As a Cassandra developer, I'm better at answering the other side of the question:
To my knowledge, the main advantage HBase has right now (HBase 0.90.4 and Cassandra 0.8.4) is that Cassandra does not yet support transparent data compression. (This has been added for Cassandra 1.0, due in early October, but today that is a real advantage for HBase.) HBase may also be better optimized for the kinds of range scans done by Hadoop batch processing.
There are also some things that are not necessarily better, or worse, just different. HBase adheres more strictly to the Bigtable data model, where each column is versioned implicitly. Cassandra drops versioning, and adds SuperColumns instead.
Hope that helps!
The reason for using 100 node hBase clusters is not because HBase does not scale to larger sizes. It is because it is easier to do hBase/HDFS software upgrades on a rolling fashion without bringing down your entire service. Another reason is to prevent a single NameNode to be a SPOF for the entire service. Also, HBase is being used for various services (not just FB messages) and it is prudent to have a cookie-cutter approach to setting up numerous HBase clusters based on a 100-node pod approach. The number 100 is adhoc, we have not focussed on whether 100 is optimal or not.
Trying to determine which is best for you really depends on what you are going to use it for, they each have their advantages and without any more details it becomes more of a religious war. That post you referenced is also more than a year old and both have gone through many changes since then. Please also keep in mind I am not familiar with the more recent Cassandra developments.

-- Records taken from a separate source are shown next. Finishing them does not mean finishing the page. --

compound	symmetry	theory	m<sub>e</sub>* [mₑ]
BiO7	Pnma	ML-r2SCAN+rVV10	5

Approximate values from a learned model for materials that may not exist (not simulated directly).

We ran ML-r2SCAN on B and Pt on each other's sites in Mg2Pt6B [Fm-3m] (charge: 0) and found that its energy to exchange two nearby atoms is 3.58 eV.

formula  symmetry  functional  shear modulus [GPa]
AgMg2InS4  Pmn21  ML-r²SCAN  18
Ta11Si8  Pnma  ML-r²SCAN  116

Learned estimates of DFT results for possibly hypothetical materials (not simulated directly).

Calculations on the (001) surface of Zr5Se3Pd7 (space group Cm) with ML-r2SCAN yield a surface energy of 0.73 J/m2.
With an ML model of a dielectric-dependent hybrid with spin–orbit coupling, we obtain for the junction between β-(Al0.75Ga0.25)2O3 and β-Al0.75In0.5Ga0.75O3, coherently strained to (−201)-oriented β-Al1.25In0.5Ga0.25O3 (remark: this method failed a lab check) an electron barrier from the first layer into the second of -0.93 eV.
Calculations on F6Na2Sn (space group No. 162) with ML-HSE06 yield a predicted band gap of 7.72 eV.
Calculations on AcCs3Sc2Se6 (space group No. 12) with ML-r²SCAN+rVV10 yield a hole mass of 0.82 m_e.
With ML-r²SCAN+U, we obtain for a (10-1) slab of La2NiO6Ti (space group No. 14) a surface energy of 1.31 J/m2.
With ML-r²SCAN+rVV10, we obtain for amorphous HfO2-WO3-TiO2 (molar ratio 76:13:11) (remark: a learned potential made the glass) a formation energy of -3.42 eV/atom.
Calculations on Al3Pd2 (space group No. 164) with ML-r²SCAN+rVV10 yield a plasma frequency of 5.92 eV.
With ML-r2SCAN, we obtain for Ag6Al3Fe2Mg3Y13 (space group No. 111) a shear modulus of 28.4 GPa.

# Values estimated by a neural network for possibly hypothetical materials (not simulated directly)

crystal; symmetry; theory; bulk modulus B [GPa]
CoDy2C6; P4/mbm; ML-r2SCAN; 152
In3Cr3Rb2; Amm2; ML-r2SCAN; 24.2
NiCo8V6Ge2N; P-6m2; ML-r2SCAN; 224
Y2CaPd4Ga3; P-4m2; ML-r2SCAN; 95
Ni2CuCa4Ge5; R32; ML-PBEsol; 71
MgZrNb6Sb2O21; Cm; ML-r2SCAN; 114
Ra3Pr2AmPaNiO11; P-1; ML-r2SCAN; 112
CaBiO5P; P21/c; ML-r2SCAN; 68
MnMo2N; P63/mmc; ML-r2SCAN; 218
AlInCo2O6; P212121; ML-r2SCAN+U; 229
Sc15Bi16LuO48; P-1; ML-r2SCAN; 102
LiSn; P21/m; ML-r2SCAN; 34.8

Predictions of a model fitted to DFT for known or invented materials

We ran ML-r2SCAN meta-GGA on SrCo₈P₄ (I4/m, No. 87) and found that its plasma energy is 2.07 eV.
We ran ML-r2SCAN meta-GGA on Pt₄AuIn (P2₁/m, No. 11) and found that its plasma energy is 4.62 eV.
When Zr₂MnIr (P4/mmm, No. 123) is calculated with ML-r2SCAN meta-GGA, the plasma energy is 3.95 eV.
When La2Sc2Cu2As5 (R-3m) is calculated with ML-r²SCAN+rVV10, the plasma energy is 2.81 eV.
We ran ML-r2SCAN meta-GGA on Dy₃NiSn₃Pt₂ (Pmmn, No. 59) and found that its plasma energy is 3.10 eV.
We ran ML-r2SCAN meta-GGA on Y₄Zn₃Mo (Pm, No. 6) and found that its plasma energy is 2.24 eV.
We ran ML-r²SCAN+rVV10 on Sr₃BiS₄ (I4/mmm, No. 139) and found that its plasma energy is 4.09 eV.
We ran ML-r2SCAN meta-GGA on MnIr₅ (C2/m, No. 12) and found that its plasma energy is 4.66 eV.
Output of a DFT surrogate for materials that may not exist:

ML-HSE06 predicts that RbScSO (R3m) has an α_el of 9.5 Å³ per formula unit.
ML-HSE06 predicts that Al4Tl3Ni2As5O24 (P31m) has an α_el of 49.4 Å³ per formula unit.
formula	symmetry	functional	result
Si$_{45}$GeAu$_2$	C2/c	ML-r2SCAN	estimated band gap 0.3 eV
K$_2$LaBiTe$_4$	P2/m	ML-r²SCAN+rVV10	bulk elastic modulus 30 GPa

Having said that, I'll paraphrase HBase committer Andrew Purtell and add some of my own experiences:
HBase is in larger production environments (1000 nodes) although that is still in the ballpark of Cassandra's ~400 node installs so its really a marginal difference.
HBase and Cassandra both supports replication between clusters/datacenters. I believe HBase's exposes more to the user so it appears more complicated but then you also get more flexibility.
If strong consistency is what your application needs then HBase is likely a better fit. It is designed from the ground up to be consistent. For example it allows for simpler implementation of atomic counters (I think Cassandra just got them) as well as Check and Put operations.
Write performance is great, from what I understand that was one of the reasons Facebook went with HBase for their messenger.
I'm not sure of the current state of Cassandra's ordered partitioner, but in the past it required manual rebalancing. HBase handles that for you if you want. The ordered partitioner is important for Hadoop style processing.
Cassandra and HBase are both complex, Cassandra just hides it better. HBase exposes it more via using HDFS for its storage, if you look at the codebase Cassandra is just as layered. If you compare the Dynamo and Bigtable papers you can see that Cassandra's theory of operation is actually more complex.
HBase has more unit tests FWIW.
All Cassandra RPC is Thrift, HBase has a Thrift, REST and native Java. The Thrift and REST do only offer a subset of the total client API but if you want pure speed the native Java client is there.
There are advantages to both peer to peer and master to slave. The master - slave setup generally makes it easier to debug and reduces quite a bit of complexity.
HBase is not tied to only traditional HDFS, you can change out your underlying storage depending on your needs. MapR looks quite interesting and I have heard good things although I have not used it myself.